While regulators call for ‘visibility’ of behind-meter activity, they must face the reality that a lot of that activity is actually driven by appliance and equipment selection, building design and occupancy factors and smart management of energy use. Much of this activity in appliance and building markets at the individual consumer level will never be ‘visible’ to the conventional energy supply system.
Some market players and consumer groups now argue for network operators to be confined to ‘poles and wires’ so they can’t use their potentially enormous market power to distort markets away from innovative competitors.
On the other hand, network operators are setting up ‘ring-fenced’ subsidiaries that can offer services beyond their regulated boundaries. They are also seeking exemptions to ‘sandbox’ activities outside present regulated boundaries.
If network operators are blocked from broadening the range of services they can offer, they are doomed to a death spiral as behind meter and virtual alternatives steal demand and profit from poles and wires.
The Australian Energy Market Commission’s recent proposals to gradually increase fixed supply charges reflects their recognition that network utilisation is in decline and present infrastructure charges are based on assumptions of long physical asset life and high utilisation.
A policy assumption that network operators are entitled to a guaranteed level of profit means fixed charges must increase. But do network operators who have exploited weak regulation and poor market design to capture ‘super profits’, as documented by IEEFA, deserve to be protected? Competitors and many consumers don’t think so.
Generators supposedly compete, but the poor design of our spot market rewards incumbent businesses with mixed generation portfolios and retailing businesses, so-called ‘gentailers’.
All generators bidding electricity into the spot market receive the price bid by the highest priced generator needed to maintain reliable supply, regardless of what their actual operating and capital amortisation costs are. The spot market has failed to drive optimal investment in generation, as shown by increasing intervention by state governments, who are blamed by consumers if electricity prices are high.
I am not arguing against the use of a spot market: the problem is the design detail of our present spot market. If incumbents whose capital costs have been covered had their bid prices capped, they could get a reasonable profit while consumers would see lower and less volatile prices.

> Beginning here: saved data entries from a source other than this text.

First-principles data

compound; case; method; theoretical band gap E_g [eV]
Nb₂SeTe₃; 2D form, +1.6% uniaxial strain along a shortest lattice vector, other dimensions held; GGA-PBEsol; 0.0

{"compound": "Ta2MoO8", "space_group": "Cm, no. 8", "method": "DFT-r2SCAN", "mean atomic volume [Å3/atom]": 13.8}
{"compound": "FeP2O7", "space_group": "P21", "method": "DFT-r2SCAN", "formation energy from the elements [eV/atom]": -2.00}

Calculated properties

| Compound | Space group | Theory | Remark | Result |
|---|---|---|---|---|
| CsMgSb | P4/nmm, tetragonal | r2SCAN | - | volume 37 Å³/atom |
| Sm2CoHfO6 | P21/c, monoclinic | r²SCAN+U+rVV10 | 4f moments left out | net magnetic moment 0.0 μB/atom |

Energy efficiency, demand management and energy storage compete with generation capacity to manage supply to satisfy demand that peaks in extreme weather, mainly due to thermally inefficient buildings and inefficient space conditioning equipment. But these markets are outside the official energy markets, as they should be. Our electricity market design does not recognise this.

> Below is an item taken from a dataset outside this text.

Computed values

Q: What does r2SCAN give for TaPdGe (space group P6_3mc)?
A: The ρ_calc is 12.54 g/cm^3, the ⟨dNN⟩ is 2.606 angstrom, the cell parameter a is 4.327 angstrom, the c lattice constant is 5.879 angstrom and the ⟨d⟩ from the Ta site to its 14 NNs is 2.908 angstrom.

Q: What does PBEsol give for YPO2F2 (space group P-4m2)?
A: The electronic DOS in a window of about ±0.2 eV centered on the Fermi energy is 0.141 states/eV per atom.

Remaining coal-fired generation complicates the picture. Its limited flexibility is a key driver of very low and negative prices in sunny weather. If coal generation was more flexible, electricity prices in sunny weather would not be so likely to go negative and the ‘need’ to curtail renewables at those times would be reduced.

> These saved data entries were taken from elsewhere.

YWB₄ in No. 55; r²SCAN; distance between nearest boron atoms 1.76 angstrom; minimum tungsten–boron bond distance d_min 2.36 angstrom; minimum yttrium–boron bond distance d_min 2.67 angstrom
C₁₃H₁₉NO in No. 9; r²SCAN+rVV10; minimum hydrogen–oxygen bond distance d_min 0.97 angstrom; minimum carbon–hydrogen bond distance d_min 1.08 angstrom; minimum carbon–nitrogen bond distance d_min 1.15 angstrom; distance between nearest carbon atoms 1.33 angstrom; minimum carbon–oxygen bond distance d_min 1.43 angstrom
CeRhGa in No. 62; r²SCAN; minimum rhodium–gallium bond distance d_min 2.54 angstrom; minimum cerium–rhodium bond distance d_min 2.91 angstrom
RaPa₂N₄ in No. 227; r²SCAN; minimum protactinium–nitrogen bond distance d_min 2.32 angstrom; minimum radium–nitrogen bond distance d_min 2.70 angstrom
ZrCd3 in Pm-3m; r²SCAN; minimum zirconium–cadmium bond distance d_min 3.10 angstrom
Sc₃ZrSn₂ in No. 65; r²SCAN; minimum scandium–tin bond distance d_min 3.01 angstrom; minimum scandium–zirconium bond distance d_min 3.05 angstrom
Fr₂CoS₂ in No. 72; r²SCAN+rVV10; minimum cobalt–sulfur bond distance d_min 2.33 angstrom; minimum francium–sulfur bond distance d_min 3.51 angstrom
SrRhPdSnSb in No. 129; r²SCAN; minimum rhodium–antimony bond distance d_min 2.58 angstrom; minimum rhodium–tin bond distance d_min 2.66 angstrom; minimum palladium–antimony bond distance d_min 2.71 angstrom; minimum strontium–palladium bond distance d_min 3.46 angstrom
LaY₁₂In₃ in No. 123; r²SCAN; distance between nearest yttrium atoms 3.44 angstrom; minimum yttrium–indium bond distance d_min 3.45 angstrom; minimum lanthanum–yttrium bond distance d_min 3.51 angstrom
TaNb₄B₆ in No. 65; r²SCAN; distance between nearest boron atoms 1.80 angstrom; minimum niobium–boron bond distance d_min 2.37 angstrom; minimum tantalum–boron bond distance d_min 2.45 angstrom
Rb5Pu3O12 in P-62m; r²SCAN; minimum plutonium–oxygen bond distance d_min 1.85 angstrom; minimum rubidium–oxygen bond distance d_min 2.87 angstrom
Ac₃Ga₂RhO₉ in No. 164; r²SCAN; minimum gallium–oxygen bond distance d_min 1.96 angstrom; minimum rhodium–oxygen bond distance d_min 2.03 angstrom; minimum actinium–oxygen bond distance d_min 2.78 angstrom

When a big coal generation shuts down, it creates a shock price impact. If we haven’t driven energy efficiency and construction of additional renewable electricity capacity, consumer prices will increase and state governments will be blamed.
We face some big challenges. To what extent should the financial viability of businesses designed to operate in a failing energy market design be protected while we support emerging disruptive innovators that are essential to our future and protecting and empowering consumers?
The Energy Efficiency Council wants state and federal governments to take energy productivity seriously.